WORK ORDER 1:
Answer these questions from the netfs patch thread below.
(a) Which flag does the patch set to stop the request from hanging?
(b) Who is credited with reporting the problem?
(c) Which file does the patch change?
WORK ORDER 2: List every person named on the "cc:" lines of the netfs patch thread.

TEXT PASSAGE: Begin

[PATCH 1/2] netfs: Fix copy-to-cache so that it performs collection with ceph+fscache

David Howells posted 2 patches 2 months, 3 weeks ago
[PATCH 1/2] netfs: Fix copy-to-cache so that it performs collection with ceph+fscache
Posted by David Howells 2 months, 3 weeks ago
The netfs copy-to-cache that is used by Ceph with local caching sets up a
new request to write data just read to the cache.  The request is started
and then left to look after itself whilst the app continues.  The request
gets notified by the backing fs upon completion of the async DIO write, but
then tries to wake up the app because NETFS_RREQ_OFFLOAD_COLLECTION isn't
set - but the app isn't waiting there, and so the request just hangs.

Fix this by setting NETFS_RREQ_OFFLOAD_COLLECTION which causes the
notification from the backing filesystem to put the collection onto a work
queue instead.

Fixes: e2d46f2ec332 ("netfs: Change the read result collector to only use one work item")
Reported-by: Max Kellermann <max.kellermann@ionos.com>
Link: https://lore.kernel.org/r/CAKPOu+8z_ijTLHdiCYGU_Uk7yYD=shxyGLwfe-L7AV3DhebS3w@mail.gmail.com/
Signed-off-by: David Howells <dhowells@redhat.com>
cc: Paulo Alcantara <pc@manguebit.org>
cc: Viacheslav Dubeyko <slava@dubeyko.com>
cc: Alex Markuze <amarkuze@redhat.com>
cc: Ilya Dryomov <idryomov@gmail.com>
cc: netfs@lists.linux.dev
cc: ceph-devel@vger.kernel.org
cc: linux-fsdevel@vger.kernel.org
cc: stable@vger.kernel.org
---
 fs/netfs/read_pgpriv2.c | 1 +
 1 file changed, 1 insertion(+)

diff --git a/fs/netfs/read_pgpriv2.c b/fs/netfs/read_pgpriv2.c
index 5bbe906a551d..080d2a6a51d9 100644
--- a/fs/netfs/read_pgpriv2.c
+++ b/fs/netfs/read_pgpriv2.c
@@ -110,6 +110,7 @@ static struct netfs_io_request *netfs_pgpriv2_begin_copy_to_cache(
 	if (!creq->io_streams[1].avail)
 		goto cancel_put;
 
+	__set_bit(NETFS_RREQ_OFFLOAD_COLLECTION, &creq->flags);
 	trace_netfs_write(creq, netfs_write_trace_copy_to_cache);
 	netfs_stat(&netfs_n_wh_copy_to_cache);
 	rreq->copy_to_cache = creq;
Re: [PATCH 1/2] netfs: Fix copy-to-cache so that it performs collection with ceph+fscache
Posted by Max Kellermann 2 months, 3 weeks ago
On Fri, Jul 11, 2025 at 5:10 PM David Howells <dhowells@redhat.com> wrote:
>
> The netfs copy-to-cache that is used by Ceph with local caching sets up a
> new request to write data just read to the cache.  The request is started
> and then left to look after itself whilst the app continues.  The request
> gets notified by the backing fs upon completion of the async DIO write, but
> then tries to wake up the app because NETFS_RREQ_OFFLOAD_COLLECTION isn't
> set - but the app isn't waiting there, and so the request just hangs.

TEXT PASSAGE: End
INPUT DATA: Begin

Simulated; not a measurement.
{"material": "amorphous SiO₂/largely crystalline HfO₂ with an oxide layer of 75% Y and 25% Ta", "family": "dipole layers between amorphous silica and largely crystalline hafnia", "design": {"dopant": "Y", "codopant": "Ta", "share": 25}, "added_cations_1e14_per_cm2": {"Ta": 1.81, "Y": 5.44}, "method": "Learned potentials made this structure. NEP89 quenched the two films, and PET-MAD relaxed them, and then, with every mass set to 25 u, melted the middle of the stack at 5000 K, held it at 3200 K for 4.5 ps, cooled it to 1400 K in 9 ps and then to 100 K, and relaxed it. r²SCAN at 500 eV (PAW, Γ point, dipole correction) then relaxed it for up to 12 steps, towards 0.12 eV/Å. Atoms tagged 0 stayed where the potentials put them, and those tagged 2 moved as one body. The undoped stacks' and crystalline oxides' values were calculated beforehand in the DFT code, with the same PAW files. A threshold shift is the vacuum step of a blank, which is the same stack with a layer of HfO₂, less this stack's.", "check_against_measurements": "This method missed its check: for six elements, differences between mean shifts were 0.32 V off, where 0.25 was allowed and predicting no change gives 0.44. That supports a large change's direction, and not its size. The other quantities are unchecked. Measured with Y alone, in other stacks: −0.14 V for 0.1 nm of its oxide, and −0.22 V for 0.7 nm (Zheng et al., IEEE Transactions on Electron Devices, 2022).", "limits": "There is no silicon channel, gate metal or fixed charge, and the layer was put at the interface by hand. The potentials have no explicit long-range electrostatics. PET-MAD's energies favour large dipoles more than r²SCAN's do, so it probably exaggerates differences between layers. The slab's free faces can set its gap. The melt's height is fixed by an assumed volume for each oxide, which the added thickness mostly repeats.", "note": "This is one small glass. Its step scatters from glass to glass by 0.6 to 1.2 V, depending on the layer, so only the mean of many is a prediction. A state's shares are as the DFT code divides it among the atoms, and another division would give other shares.", "zero_of_the_shifts": "The blank only adds HfO₂ to HfO₂, which should shift nothing, yet its vacuum step lies 0.26 ± 0.05 V from that of the stack with no layer, for an unknown cause. So the zero of these shifts is unsure by about that much, and those from the blank were mostly more negative than the measured ones. This layer's mean shift is negative from the blank and positive from the stack with no layer, so the calculation doesn't show which way it moves a threshold.", "threshold_shift_of_all_cells_V": {"mean": -0.205, "standard_error": 0.072, "cells": 128, "mean_from_the_stack_with_no_layer": 0.06}, "r2SCAN": {"vacuum_step_hafnia_less_silica_eV": -1.603, "slab_gap_eV": 3.976, "highest_filled_state_shares": {"O": 0.95, "Si": 0.0, "Hf": 0.03, "Y": 0.02, "Ta": 0.0}, "lowest_empty_state_shares": {"O": 0.4, "Si": 0.0, "Hf": 0.6, "Y": 0.0, "Ta": 0.0}, "threshold_shift_V": 0.627, "largest_force_left_eV_per_angstrom": 0.061, "dopants": {"Ta": {"effective_coordination_number": 4.55, "oxygen_bond_angstrom": 1.914, "share_of_its_oxygens_on_Si": 0.0, "share_of_its_oxygens_on_Hf": 0.56}, "Y": {"effective_coordination_number": 5.34, "oxygen_bond_angstrom": 2.276, "share_of_its_oxygens_on_Si": 0.34, "share_of_its_oxygens_on_Hf": 0.59}}, "Si_O_Si_bridges": 43, "oxygens_on_one_Si": 10, "O_O_bonds": 0}, "structure_from_the_learned_potentials": {"cell_angstrom": [10.5, 10.5, 30.0], "elements": "O O O O O O Si O Si Si Si O O O O O Si Si Si O O O O O O Si Si Si O O O Si O O O O Si O O O O Si O O O O Si Si O O Si Si O O Si O O O O O Si Si Si Si O O O Si O O O Si O O Hf O O Hf O Hf O O O Hf O Hf O O O O Hf O Hf Hf Hf Hf O O O O O O Hf O O O Hf O Hf O O O O Hf O O Hf Hf O O O Hf O O Hf O Hf O O O Hf Hf O O O Hf Hf O O O O Hf O O Y Y Y Ta O O O O O O O Y Y O O Y Ta O O O O O", "tags": "1011100110110100010100100110001000010111100100001000111100111110010101012111221222212211122121112112112221111211222212122112211221112212211122211111111111111111111111", "positions_angstrom": [[8.026, 2.63, 10.083], [5.072, 6.774, 6.723], [6.471, 4.64, 9.399], [7.821, 4.628, 11.705], [0.248, 8.425, 12.266], [7.881, 7.636, 6.386], [1.552, 8.604, 6.728], [5.322, 6.691, 10.385], [4.93, 5.256, 9.699], [4.148, 9.952, 6.56], [7.41, 10.196, 11.524], [4.107, 4.426, 10.8], [2.979, 3.093, 6.63], [2.61, 2.501, 11.754], [3.766, 5.393, 8.452], [9.77, 1.144, 8.817], [4.413, 2.364, 6.861], [0.007, 1.211, 19.925], [8.202, 1.289, 9.221], [4.372, 6.246, 14.016], [1.189, 4.68, 8.212], [5.832, 3.13, 6.553], [1.163, 0.454, 12.366], [2.469, 7.542, 7.592], [9.342, 5.638, 5.664], [0.801, 6.977, 11.743], [2.796, 0.914, 12.008], [9.357, 4.074, 6.111], [6.7, 7.83, 8.577], [0.802, 9.751, 7.592], [0.988, 6.604, 10.177], [0.252, 5.694, 9.073], [4.373, 0.968, 6.013], [9.897, 6.681, 8.072], [2.63, 5.498, 6.13], [8.087, 6.923, 10.67], [3.447, 0.871, 9.014], [6.632, 0.657, 12.489], [0.515, 9.829, 10.143], [4.896, 3.346, 13.027], [7.722, 6.569, 13.374], [7.42, 2.819, 6.833], [1.883, 1.278, 8.831], [2.557, 4.619, 13.053], [0.444, 3.66, 6.023], [4.423, 2.023, 8.45], [1.805, 4.212, 6.755], [0.62, 0.262, 8.831], [6.581, 8.806, 11.287], [3.784, 10.035, 8.153], [9.432, 7.019, 6.532], [6.34, 7.835, 7.0], [3.552, 0.617, 13.371], [9.502, 4.814, 9.76], [6.665, 7.604, 10.202], [2.253, 6.992, 12.416], [8.34, 2.939, 5.425], [7.462, 1.465, 7.766], [2.029, 1.133, 16.957], [3.504, 0.419, 10.603], [3.582, 3.722, 12.175], [8.473, 6.116, 12.065], [2.786, 6.098, 13.668], [3.541, 6.37, 7.178], [8.438, 3.956, 7.509], [7.526, 0.067, 9.938], [2.795, 9.296, 5.855], [7.972, 4.24, 10.091], [5.598, 9.187, 6.435], [9.019, 10.244, 11.985], [0.24, 7.899, 5.989], [0.069, 9.914, 11.685], [7.772, 3.071, 22.557], [0.006, 2.724, 19.378], [2.252, 6.649, 20.509], [8.577, 4.884, 20.893], [7.772, 10.072, 22.557], [3.934, 1.318, 23.054], [1.002, 5.136, 20.365], [1.268, 6.567, 24.149], [7.816, 1.32, 24.514], [10.3, 6.569, 22.755], [10.299, 3.068, 22.757], [7.45, 10.078, 20.48], [2.563, 4.817, 24.525], [1.269, 3.067, 24.15], [8.496, 9.72, 18.773], [9.488, 5.834, 15.774], [4.727, 1.768, 17.153], [7.816, 4.819, 24.512], [6.523, 3.066, 24.144], [5.793, 3.409, 19.404], [9.186, 4.818, 23.041], [1.793, 3.36, 20.535], [4.528, 4.852, 19.059], [5.173, 1.481, 19.305], [0.122, 1.317, 24.57], [3.415, 8.885, 16.102], [5.887, 10.092, 18.958], [5.376, 1.316, 24.575], [5.751, 8.192, 17.348], [8.052, 4.102, 17.615], [1.269, 10.066, 24.15], [0.122, 4.818, 24.571], [2.522, 6.57, 22.568], [6.576, 1.349, 20.703], [8.019, 6.043, 16.935], [8.964, 8.314, 20.895], [4.956, 8.234, 19.226], [10.298, 10.067, 22.758], [9.122, 1.045, 20.766], [3.556, 4.844, 20.865], [5.047, 10.067, 22.762], [6.522, 6.566, 24.143], [2.563, 1.32, 24.526], [5.375, 8.316, 24.575], [7.709, 6.623, 20.472], [9.186, 1.318, 23.042], [2.679, 2.865, 15.185], [2.521, 3.072, 22.566], [7.773, 6.571, 22.556], [9.977, 8.412, 18.966], [3.814, 1.029, 20.749], [2.564, 8.319, 24.523], [3.935, 8.317, 23.052], [3.63, 8.362, 20.944], [7.185, 9.694, 17.152], [5.376, 4.817, 24.574], [7.815, 8.318, 24.511], [3.466, 6.729, 18.829], [2.329, 10.041, 20.462], [7.953, 2.412, 16.367], [0.121, 8.316, 24.572], [5.047, 3.067, 22.762], [8.835, 6.754, 18.783], [6.523, 10.066, 24.144], [9.186, 8.317, 23.041], [6.012, 6.212, 19.333], [6.392, 8.325, 20.667], [6.972, 0.475, 15.687], [5.047, 6.566, 22.76], [3.934, 4.817, 23.053], [2.521, 10.073, 22.567], [1.086, 8.249, 20.302], [6.277, 4.991, 13.902], [10.48, 7.617, 15.341], [1.017, 1.384, 14.823], [2.061, 9.653, 16.978], [3.948, 4.62, 17.102], [8.543, 8.289, 16.563], [3.225, 9.645, 18.699], [6.318, 5.914, 15.919], [2.987, 3.084, 18.948], [2.02, 6.548, 15.021], [0.89, 9.79, 15.423], [8.015, 3.049, 19.753], [5.546, 1.42, 14.09], [9.723, 2.047, 15.645], [0.873, 8.162, 17.47], [4.284, 6.793, 16.156], [3.222, 2.765, 16.92], [1.254, 1.32, 20.982], [0.547, 10.418, 19.091], [6.773, 3.125, 14.943], [10.101, 6.034, 12.318], [7.46, 1.487, 18.106]]}, "structure_after_r2SCAN": {"cell_angstrom": [10.5, 10.5, 30.0], "elements": "O O O O O O Si O Si Si Si O O O O O Si Si Si O O O O O O Si Si Si O O O Si O O O O Si O O O O Si O O O O Si Si O O Si Si O O Si O O O O O Si Si Si Si O O O Si O O O Si O O Hf O O Hf O Hf O O O Hf O Hf O O O O Hf O Hf Hf Hf Hf O O O O O O Hf O O O Hf O Hf O O O O Hf O O Hf Hf O O O Hf O O Hf O Hf O O O Hf Hf O O O Hf Hf O O O O Hf O O Y Y Y Ta O O O O O O O Y Y O O Y Ta O O O O O", "tags": "1011100110110100010100100110001000010111100100001000111100111110010101012111221222212211122121112112112221111211222212122112211221112212211122211111111111111111111111", "positions_angstrom": [[8.031, 2.621, 10.089], [5.072, 6.774, 6.723], [6.505, 4.634, 9.354], [7.847, 4.62, 11.676], [0.284, 8.386, 12.246], [7.881, 7.636, 6.386], [1.552, 8.604, 6.728], [5.343, 6.645, 10.381], [4.955, 5.224, 9.67], [4.148, 9.952, 6.56], [7.42, 10.157, 11.491], [4.177, 4.324, 10.743], [2.979, 3.093, 6.63], [2.653, 2.414, 11.708], [3.766, 5.393, 8.452], [9.77, 1.144, 8.817], [4.413, 2.364, 6.861], [0.18, 0.954, 19.76], [8.202, 1.289, 9.221], [4.472, 6.11, 13.899], [1.189, 4.68, 8.212], [5.832, 3.13, 6.553], [1.177, 0.398, 12.322], [2.469, 7.542, 7.592], [9.342, 5.638, 5.664], [0.842, 6.944, 11.727], [2.82, 0.831, 11.972], [9.357, 4.074, 6.111], [6.7, 7.83, 8.577], [0.802, 9.751, 7.592], [1.014, 6.597, 10.16], [0.252, 5.694, 9.073], [4.373, 0.968, 6.013], [9.897, 6.681, 8.072], [2.63, 5.498, 6.13], [8.112, 6.912, 10.651], [3.447, 0.871, 9.014], [6.63, 0.63, 12.426], [0.51, 9.795, 10.116], [4.932, 3.227, 12.984], [7.756, 6.533, 13.359], [7.42, 2.819, 6.833], [1.883, 1.278, 8.831], [2.606, 4.552, 12.939], [0.444, 3.66, 6.023], [4.423, 2.023, 8.45], [1.805, 4.212, 6.755], [0.62, 0.262, 8.831], [6.582, 8.775, 11.27], [3.784, 10.035, 8.153], [9.432, 7.019, 6.532], [6.34, 7.835, 7.0], [3.539, 0.507, 13.346], [9.518, 4.802, 9.749], [6.674, 7.573, 10.192], [2.294, 6.957, 12.403], [8.34, 2.939, 5.425], [7.462, 1.465, 7.766], [2.205, 0.89, 16.824], [3.522, 0.344, 10.574], [3.641, 3.625, 12.114], [8.504, 6.108, 12.045], [2.877, 6.002, 13.59], [3.541, 6.37, 7.178], [8.438, 3.956, 7.509], [7.55, 0.04, 9.913], [2.795, 9.296, 5.855], [7.992, 4.231, 10.061], [5.598, 9.187, 6.435], [9.025, 10.184, 11.963], [0.24, 7.899, 5.989], [0.071, 9.866, 11.656], [7.926, 2.807, 22.388], [0.192, 2.466, 19.214], [2.429, 6.383, 20.337], [8.739, 4.629, 20.72], [7.925, 9.808, 22.388], [4.087, 1.053, 22.885], [1.188, 4.867, 20.202], [1.422, 6.302, 23.98], [7.97, 1.055, 24.345], [10.454, 6.304, 22.586], [10.453, 2.804, 22.588], [7.614, 9.83, 20.306], [2.717, 4.553, 24.356], [1.422, 2.802, 23.98], [8.648, 9.43, 18.602], [9.609, 5.593, 15.603], [4.904, 1.553, 16.937], [7.969, 4.554, 24.343], [6.677, 2.802, 23.975], [5.98, 3.156, 19.214], [9.339, 4.553, 22.872], [1.967, 3.091, 20.374], [4.715, 4.598, 18.904], [5.34, 1.235, 19.135], [0.276, 1.052, 24.401], [3.573, 8.701, 15.936], [6.049, 9.853, 18.794], [5.53, 1.052, 24.406], [5.899, 7.962, 17.192], [8.205, 3.849, 17.454], [1.423, 9.802, 23.981], [0.275, 4.554, 24.402], [2.676, 6.306, 22.399], [6.738, 1.103, 20.528], [8.159, 5.792, 16.781], [9.132, 8.052, 20.734], [5.123, 7.992, 19.073], [10.452, 9.802, 22.589], [9.294, 0.779, 20.593], [3.734, 4.58, 20.704], [5.2, 9.802, 22.593], [6.676, 6.301, 23.974], [2.717, 1.056, 24.357], [5.529, 8.051, 24.406], [7.88, 6.366, 20.301], [9.34, 1.053, 22.873], [2.775, 2.712, 15.08], [2.674, 2.807, 22.397], [7.927, 6.306, 22.388], [10.148, 8.153, 18.82], [3.98, 0.764, 20.581], [2.717, 8.055, 24.354], [4.089, 8.052, 22.883], [3.795, 8.097, 20.783], [7.334, 9.46, 16.979], [5.529, 4.552, 24.406], [7.969, 8.054, 24.342], [3.644, 6.474, 18.664], [2.492, 9.776, 20.297], [8.09, 2.164, 16.198], [0.275, 8.051, 24.402], [5.2, 2.802, 22.593], [8.988, 6.512, 18.604], [6.676, 9.801, 23.975], [9.34, 8.052, 22.872], [6.184, 5.96, 19.178], [6.56, 8.077, 20.504], [7.101, 0.26, 15.528], [5.201, 6.302, 22.591], [4.087, 4.552, 22.884], [2.674, 9.808, 22.398], [1.255, 7.974, 20.144], [6.38, 4.822, 13.799], [10.567, 7.41, 15.186], [1.175, 1.189, 14.702], [2.195, 9.415, 16.815], [4.101, 4.377, 16.976], [8.667, 8.05, 16.369], [3.383, 9.376, 18.542], [6.417, 5.664, 15.825], [3.186, 2.799, 18.811], [2.139, 6.377, 14.971], [1.013, 9.573, 15.288], [8.193, 2.795, 19.559], [5.577, 1.289, 14.082], [9.859, 1.816, 15.49], [1.01, 7.917, 17.308], [4.399, 6.582, 16.057], [3.37, 2.54, 16.788], [1.415, 1.051, 20.83], [0.707, 10.152, 18.93], [6.905, 2.943, 14.811], [10.136, 6.009, 12.302], [7.646, 1.214, 17.942]]}, "run_times": ["melt and quench of 2 cells with the learned potential PET-MAD, 64 runs (166 atoms): 3,038 to 5,411 s each on 4 vCPUs (AMD EPYC).", "r²SCAN relaxation, 128 runs (166 atoms): 117 to 782 s each on 16 vCPUs (AMD EPYC, Intel Xeon).", "HSE06 single point, 4 runs (166 atoms): 373 to 841 s each on 16 vCPUs (AMD EPYC, Intel Xeon)."]}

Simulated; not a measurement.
{"stack_from_the_bottom_up": "Ru(0001) | 7 atomic planes of Ta-terminated rock-salt TaN(111) | 3 atomic planes of Ru(0001) | Cu(111)", "subject": "The electrical resistance and the adhesion of a thin crystalline layer between two conductors, as at the floor of a via in a chip's wiring.", "series": ["Liners between Ru(0001) and Cu(111) (what changes is the liner, which is one sheet, a film of about 1 nm, or a few such films)"], "method": {"structure": "Plane-wave PAW r²SCAN in our DFT code, at 0 K, with a smooth cutoff centred on 510 eV and no spin–orbit coupling. The slab has 224 atoms and 74 Å², with vacuum beyond it and a dipole correction. Its crystals share one plane lattice, at which each bulk was relaxed along the normal. Each lead's outer planes keep that bulk's spacing, and the upper ones move as one block. The rest was relaxed with 12 k-points in the plane and 0.2 eV of Gaussian smearing, without spin.", "search": "The learned potentials PET-MAD-XS and PET-MAD proposed forms, in 1,035 relaxations and short anneals. Those varied each crystal's translation and twin, and the number of each lead's atoms at its face (by whole formula units), which come from or go to its bulk. The first, independent searches ended 0.01 and 0.09 J/m² over PET-MAD's lowest, and others went on from their forms, so a lower one may well exist. r²SCAN relaxed 6 forms, and its lowest is given. The faces, their terminations and orientation, and the repeat were chosen, and not searched. The interfaces were kept sharp, so mixing and reaction weren't tried.", "resistance": "Landauer transmission at zero bias between two semi-infinite perfect crystals, from plane-wave PAW DFT in our DFT code, in r²SCAN, PBEsol and LAK (the meta-GGA of Lebeda, Aschebrock and Kümmel), all on one structure. The junction's potential comes from a slab of 349 atoms, with about 15 Å or more of each crystal, k-points that span 38 Å or more, a Gaussian smearing of 0.1 eV and no search for lower electronic states. Each crystal's potential comes from a bulk run of its own. The plane waves fade out smoothly around 510 eV in r²SCAN, 480 eV in PBEsol and 570 eV in LAK. The conductance per area, G, is averaged over the electrons' energies at 300 K, with the atoms at rest, and is summed over 74 inequivalent k-points in r²SCAN, on a fixed mesh of 12×12. With G₁ and G₂ the perfect crystals' ballistic conductances, the specific resistance is 1/G − (1/G₁ + 1/G₂)/2, a formula that takes the arriving electrons' directions to be randomised. 1 fΩ m² is 10⁻¹⁵ Ω m².", "adhesion": "The work of adhesion parts two materials. A bare lead is left with a perfect, pure face, for which any atoms come from or go to its bulk, and a film stays on its other side. Each half keeps the stack's plane lattice, and was shaken and relaxed by r²SCAN, with no search for reconstructions. The energies are single points with 24 k-points and 0.15 eV of smearing, extrapolated to none, each with a search for lower electronic states, which tries other magnetic orders in r²SCAN only. PBEsol and RPBE use r²SCAN's structures, scaled evenly to their own mean volume of the two leads."}, "checks_and_errors": {"resistance": "This method missed its lab check. On sharp joins of 27 pairs of elemental metals, the main method differed from the resistances measured in cold, mostly sputtered multilayers by a factor of 1.8 on average, with 16 too high, and several off by over threefold. A magnet counted by a quarter of the sum of its two spins' resistances. Without the 4 pairs that mix most in those samples the mean factor was 1.6. Where two pairs' measurements differ by over 75%, it ordered them rightly 83% of the time. Through a layer of h-BN it was many orders of magnitude under the one measurement, whose transferred sheet may not have been in clean contact. We found no usable measurement for a conducting liner, a residue or a compound's join. As a second code, SIESTA with TBtrans repeated 43 of our smaller junctions in PBEsol, on the same structures and by the same formula. Of those, 26 had a liner or residue, and 36 were drawn at random. It hadn't finished 13 more. Our DFT code's whole resistance differed from SIESTA's by a median 1.9%, and by at most 12%.", "adhesion": "Works of adhesion missed our lab check, on 12 similar pairs, nearly all with Cu. Clean cells at 0 K differed from the measurements, most of which were made hot, by 99% of their size on average (10 too high).", "our_tests_of_these_stacks": "In 12 stacks, longer leads with refined k-points moved the resistance by under 4%, but by 9% through graphene. In eight, denser k-points moved the work by under 1%. In 27 stacks without CoSi, slabs with more k-points and Fermi–Dirac occupations at 300 K changed the resistance by a median 0.5%, and by at most 7% (in Cu | NiSi2). With CoSi leads the occupations changed it by up to 34%, so stacks with that semimetal have those. Relaxing 4 Å more of each lead moved the work by up to 3%, and the resistance by up to 4% in six joins and by 5, 9 and 21% through three crystalline films. In 11 such stacks drawn at random, a search of twice the effort from another seed found a form over 0.01 J/m² lower once, by 0.08 J/m². The match matters more: Mo(001) | TiN(001) | Mo(001) had about three times the resistance and twice the adhesion with Mo[100] along TiN[110], atom for atom, as with their cube axes aligned, at 8:9 cells.", "limits": "The film has no vacancies or grain boundaries, and its atoms are at rest, so it lacks a real film's own resistivity, and its resistance needn't rise with its thickness. A real liner is often amorphous, off its formula or oxidised. A small repeat has no widely spaced misfit dislocations, and fixes the crystals' orientation and strain."}, "layers_in_r²SCAN": {"lower Ru": {"crystal": "hcp", "surface_cells": 12, "principal_strains_in_the_plane_percent": [-1.3, -1.3], "strain_along_the_normal_percent": 0.7}, "TaN (film 1)": {"crystal": "rock salt", "surface_cells": 9, "principal_strains_in_the_plane_percent": [-0.9, -0.9], "height_from_its_lowest_atom_to_its_highest_A": 7.77, "mean_and_largest_distance_of_an_atom_from_its_crystal's_site_A": [0.13, 0.2], "least_angle_between_its_closest_rows_of_metal_atoms_and_those_of_the_crystal_below_deg": 30}, "Ru (film 2)": {"crystal": "hcp", "surface_cells": 12, "principal_strains_in_the_plane_percent": [-1.3, -1.3], "height_from_its_lowest_atom_to_its_highest_A": 4.27, "mean_and_largest_distance_of_an_atom_from_its_crystal's_site_A": [0.06, 0.11], "least_angle_between_its_closest_rows_of_metal_atoms_and_those_of_the_crystal_below_deg": 30}, "upper Cu": {"crystal": "fcc", "surface_cells": 13, "principal_strains_in_the_plane_percent": [1.4, 1.4], "strain_along_the_normal_percent": -1.0, "least_angle_between_its_closest_rows_of_metal_atoms_and_those_of_the_crystal_below_deg": 16}, "atoms_added_to_the_lower_and_the_upper_lead's_perfect_face": [0, 0]}, "resistance": {"by_method": {"r²SCAN": {"specific_resistance_fOhm_m2": 2.13, "conductance_per_fOhm_m2": 0.3489, "perfect_crystal's_ballistic_conductance_per_fOhm_m2": {"lower Ru": 1.73, "upper Cu": 1.11}, "percent_of_channels_reflected": {"lower Ru": 79.8, "upper Cu": 68.6}, "percent_that_must_reflect_for_want_of_a_channel_at_the_same_wavevector_of_this_cell": {"lower Ru": 36.0, "upper Cu": 0.0}, "change_in_the_resistance_on_every_other_k_point_percent": -0.5}, "PBEsol": {"specific_resistance_fOhm_m2": 2.06, "conductance_per_fOhm_m2": 0.3568, "perfect_crystal's_ballistic_conductance_per_fOhm_m2": {"lower Ru": 1.72, "upper Cu": 1.11}, "percent_of_channels_reflected": {"lower Ru": 79.2, "upper Cu": 67.8}, "percent_that_must_reflect_for_want_of_a_channel_at_the_same_wavevector_of_this_cell": {"lower Ru": 35.0, "upper Cu": 0.0}, "change_in_the_resistance_on_every_other_k_point_percent": -0.3}, "LAK": {"specific_resistance_fOhm_m2": 2.16, "conductance_per_fOhm_m2": 0.3456, "perfect_crystal's_ballistic_conductance_per_fOhm_m2": {"lower Ru": 1.74, "upper Cu": 1.11}, "percent_of_channels_reflected": {"lower Ru": 80.1, "upper Cu": 68.9}, "percent_that_must_reflect_for_want_of_a_channel_at_the_same_wavevector_of_this_cell": {"lower Ru": 36.0, "upper Cu": 0.0}, "change_in_the_resistance_on_every_other_k_point_percent": -0.5}}, "range_across_methods_as_percent_of_their_mean": 4.5, "what_it_adds_to_a_via_of_10_by_10_nm_in_r²SCAN_ohm": 21.3}, "adhesion": {"lower Ru | TaN (film 1)": {"work_of_adhesion_J_m2": {"r²SCAN": 5.86, "PBEsol": 6.04, "RPBE": 5.06}, "work_functions_of_the_parted_faces_in_r²SCAN_eV":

INPUT DATA: End

EXERCISE SOLUTION 1:
(a) NETFS_RREQ_OFFLOAD_COLLECTION
(b) Max Kellermann
(c) fs/netfs/read_pgpriv2.c

EXERCISE SOLUTION 2: Paulo Alcantara, Viacheslav Dubeyko, Alex Markuze, Ilya Dryomov